At the same time, Leffler, the library’s new director, expects evolving technology will make it possible for the library to provide services that few people can even imagine today.
Striking the right balance between the two, she said, will be an important part of her job.
“It can be quite easy to just keep doing what you’re doing,” Leffler said. “One of the things I want to do is take a step back and say, ‘Where are we focusing? What can we do we are not doing?’”
Leffler took over as executive director July 2. She replaced Ben Shapiro who left in 2011 following a dispute with the newly elected library board.
In the absence of a full-time director, two staffers shared interim director duties. Leffler said that while day-to-day operations ran smoothly, there was no one to make major decisions.
“There are a number of things that have been on hold,” Leffler said. “The co-directors did an outstanding job, but at that point your doing the day-to-day jobs.
“There are more big-picture type things I’m starting to look at that I now have to be addressed,” she said.
Among those is the library building. A lack of space has been a problem, though library board members elected last year oppose any expensive options, such as a new building or an addition, both ideas the board had been studying.
Leffler said that while more space may not be available, the library could benefit from technologies such as e-books that do not require shelf space.

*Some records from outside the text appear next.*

Computed properties of Cs2SnPCl (P-6m2)

This crystal was built from Cs2TiPCl (P-6m2; itself a randomly generated crystal) by replacing Ti by Sn.

The geometry is from r2SCAN (VASP, 450 eV cutoff) under symmetry constraints. Values from PBEsol (VASP) and the machine-learned potential PET-OMat-S follow a separate relaxation.

Computing times, on virtual CPUs of a shared Intel Xeon server
Method | k-points | One run
r2SCAN (VASP) | 10×10×3 | not given
r2SCAN (GPAW) | 10×10×3 | 2.3 min on 4 CPUs
PBEsol (VASP) | 10×10×3 | not given
revTPSS (VASP) | 10×10×3 | not given
PET-OMat-S | n/a | under 1 s on 1 CPU
One run is the wall time to compute the 5-atom cell from scratch, at fixed geometry with those k-points, plus any analysis of its bands, orbitals and charges, which differs between methods.

A machine-learned potential finds that this structure, once disturbed, distorts and gains at least 136 meV per atom. The formation energy's elemental references include orthorhombic P. The density of states is a broadened average over interpolated bands, and can be 20% or more from the value at the Fermi level itself.

Formation energy (eV/atom): r2SCAN gives −0.863, PBEsol gives −0.765, PET-OMat-S gives −0.838
Volume per atom (Å³): r2SCAN gives 42.07, PBEsol gives 40.68, PET-OMat-S gives 43.14
Bulk modulus (GPa): PET-OMat-S gives 18
Density of states at E_F (states/eV per atom): r2SCAN gives 0.47, PBEsol gives 0.49

It has no band gap in r2SCAN, and the states at the Fermi level are mainly Sn p and P p.

At 0 K, PET-OMat-S finds it unstable, with imaginary vibration in a supercell of 20 atoms (down to 38i cm⁻¹).

data_Cs2SnPCl
_symmetry_space_group_name_H-M 'P-6m2'
_symmetry_Int_Tables_number 187
_cell_length_a 4.656
_cell_length_b 4.656
_cell_length_c 11.202
_cell_angle_alpha 90
_cell_angle_beta 90
_cell_angle_gamma 120
loop_
_atom_site_label
_atom_site_fract_x
_atom_site_fract_y
_atom_site_fract_z
P1 0 0 0.5
Cl1 0.3333 0.6667 0
Sn1 0.6667 0.3333 0.5
Cs1 0 0 0.1938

“We’re not bound by our four walls like we used to be,” she said. “Things like e-books are going to get more popular.
“We have to look at how we can incorporate the new technology into the services we provide to our patrons,” she said. “We have to continually keep an eye on things they might ask for, things they may not know they want yet, that they’re not aware of.”
But so far, electronic books make up only a small portion of the materials used by library patrons, Leffler said.
In addition, she said, it is primarily younger patrons who use electronic services and she noted there may always be people who like to hold an actual book while reading.
“For the foreseeable future there’s going to be a strong market for the physical things we have in the library, books in particular,” she said. “That’s a technology, if you will, that everybody knows how to use.”
An aspect of serving Morton Grove that Leffler said is both a challenge and opportunity is trying to meet the needs of an ethnically diverse community.
With the library’s limited resources and space restrictions, it can’t have everything for everybody. But library officials, she said, need to look at needs and try to meet them.
“We do need to look at ways we can engage these other populations and look at what they might need in a library and how we can accommodate that or not accommodate that,” she said.
Where the library can’t provide a service, Leffler said, it might be able to at least serve as a source for services from other facilities or organizations that can meet a given need.
Leffler foresees some changes, such as a move to smart phones and other mobile devices. Some people now access the Internet on those types of gadgets and don’t even own desktop or laptop computers.
But for some time, at least, she expects books to remain the library’s bread and butter.
“Pundits for 150 years have been predicting the demise of the book and that hasn’t happened yet. I’m fairly confident that’s not going to happen in my lifetime,” she said.
“But things are changing in ways we didn’t even imagine,” Leffler said. “At some point maybe we won’t have print. That being said reading isn’t going away. That’s for sure.”